Am not trying to scare you, just caution you about the hazards of experimenting with substances that are unknown and may pose serious risks. I used to use KRS-5 optics, and we treated the stuff with great caution.

It is difficult to state with assurance, but I suspect that the electrode structure you describe for Mystery Object 3 might be as follows:  The coiled wire surrounding the "copper tube" is just a resistance heater, used to raise the temperature of the "copper" tube enough to vaporize some of the white powder within. The ends are crimped only enough to contain the solid phase of the source material. (It is likely some specially-compounded substance, having a desired specral emission) It may
not need to be heated very much,depending on what's inside. Incandescence of  the heater is certainly not desired
Perhaps it is an alkaline metal salt. (or it could even be something more exotic, such as one of the Lanthanide series, etc.) that provided the proper spectrum. The resistance wire heater might be platinum, if you are lucky... The mica
shield is a crude device used toforce the discharge to the center of the heater/pellet, I think. After some use, it might blacken. It may also reflect some heat back toward the cathode, especially if the tube has a gas fill (see below). It would not be desirable to let the red window become heated from within.
Now, what those four pointed electrodes are is unclear, but I suspect they are used to strike and maintain a discharge withi the tube. The discharge is, of course, necessary to ionize the vapor from the white powder and make it emit light, some of which is visible through the aforementioned KRS-5 window. The tube is constructed to emit long-wave IR, of unknown wavelengths.

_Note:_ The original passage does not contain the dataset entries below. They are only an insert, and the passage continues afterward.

# Output of a DFT surrogate for materials that may not exist (not first-principles results)

- HfMg₂Se₆ [R-3m, rhombohedral]: ML-r2SCAN meta-GGA ΔHf -1.05 eV atom⁻¹
- NbS₃ [P2₁/c, monoclinic], P-on-S substitution (PS): ML-r2SCAN+rVV10 with HSE06 band edges (remark: further charges may be stable) (1-/0) acceptor level above the valence band 0.92 eV
- InP/a-Zr₀.₇Zn₀.₃O₁.₂₄N₀.₃₁ interface: ML-r2SCAN with hybrid band edges (remark: a learned potential made the glass; this method failed a lab check) conduction band offset (barrier for electrons) 1.78 eV
- LiIrMg₄Si₂ [P-6m2, hexagonal]: ML-r2SCAN meta-GGA (remark: without LO-TO splitting) top zone-centre optical mode 410 cm^-1
- PdAg₃Cu₈La [P4/mmm, tetragonal]: ML-r2SCAN meta-GGA electron-phonon resistivity at 300 K 11.8 μΩ·cm
- Na₃MnCO₇As [P2₁/m, monoclinic]: ML-r2SCAN+U and HSE06 static dielectric constant ε0 7.2
- NaCs₂H₂I [P4/mmm, tetragonal]: ML-HSE06 hybrid DFT estimated VBM–CBM gap 3.80 eV
- Ca3Zn2GeAu2S8 [P-4], at 300 K: ML-r2SCAN meta-GGA phonon thermal conductivity of the isotopically pure crystal 0.54 W/(m·K)
- Zn₃Te₄O₁₁ [R-3, rhombohedral], (11-20) facet: ML-r2SCAN meta-GGA ionisation energy 6.41 eV
- Mg(TiO)2(LiO4)2 [Fdd2]: ML-HSE06 hybrid DFT estimated VBM–CBM gap 4.06 eV
- cubic LiI(110)/tetragonal SrS₂(112) interface: ML-r2SCAN+rVV10 (remark: this method failed a lab check) interfacial work of separation 0.64 J/m^2
- TaZrSiBO₈ [I-4m2, tetragonal], (001) facet: ML-r2SCAN meta-GGA ionisation energy 7.80 eV
- AlGaSr₂Se₅ [Cmc2₁, orthorhombic], Mg-on-Ga substitution (MgGa): ML-r2SCAN+rVV10 with HSE06 band edges (remark: further charges may be stable) (1-/0) acceptor level above the valence band 0.42 eV
- Sn₂CrHf [Pbam, orthorhombic]: ML-r2SCAN meta-GGA estimated VBM–CBM gap 0.00 eV
- VCa₃N₃ [Cmcm, orthorhombic], C-on-N substitution (C_{N}): ML-r2SCAN with HSE06 band edges (remark: further charges may be stable) (1-/0) acceptor level above the valence band 0.85 eV
- InₓGa₁₋ₓAs (x = 0.0625)/Al₀.₇₅Ga₀.₂₅As₀.₅P₀.₅ interface on a (001) GaAs substrate: ML-HSE06 + SOC (remark: this method failed a lab check) valence band offset (In₀.₀₆₂₅Ga₀.₉₃₇₅As relative to Al₀.₇₅Ga₀.₂₅As₀.₅P₀.₅) 0.63 eV
- Sc₃N [R3m, rhombohedral]: ML-r2SCAN meta-GGA shear modulus G 45.9 GPa
- a-IGZO (In:Ga:Zn = 59:29:12): ML-r2SCAN+rVV10 (remark: a learned potential made the glass) mass density ρm 6.33 g/cm³
- MoGeSiP₆ [P1, triclinic], Mo and Si on each other's sites, charge: 0: ML-r2SCAN+rVV10 defect formation energy E_form of a closely spaced antisite pair 3.40 eV
- Ag2MgCoF6 [P21/c]: ML-r2SCAN+U and HSE06 ion-clamped dielectric constant 2.60
- cubic CaSe(100)/hexagonal VB₂(10-12) interface: ML-r2SCAN+rVV10 (remark: this method failed a lab check) interfacial work of separation 1.49 J/m^2
- amorphous Y43La31Si26 oxynitride with 31% N: ML-r2SCAN meta-GGA (remark: a learned potential made the glass) estimated E_gap (incl. tail states) 2.95 eV
- Mg₂SeS [R-3m, rhombohedral]: ML-r2SCAN+rVV10 bulk elastic modulus 75 GPa
- amorphous Fe-B-Ge alloy (21 at.% B and 15 at.% Ge, balance Fe): ML-r2SCAN meta-GGA (remark: a learned potential made the glass) mass density ρm 7.38 g/cm³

Now, why there are four points , having two different appearances, I can't tell from the photos but it may be a design to assure a point-discharge. The points may be anodes. Your photos on the Web do not clearly show these elements, and it is impossible to know what they are without seeing them clearly. One last comment is that the exit window appears to be glued to the tube with an epoxy resin. A commercial product called "Torr-seal" was widely used for such purposes, and it could hold a fair vacuum for months, sometimes more.

I ampretty sure that what you have is simply a spectral line source, used by some physicist or other worker to produce light of particular wavelengths. That light may have been filtered (by a monochromator, etc.) down to one
particular line for some experimental purpose.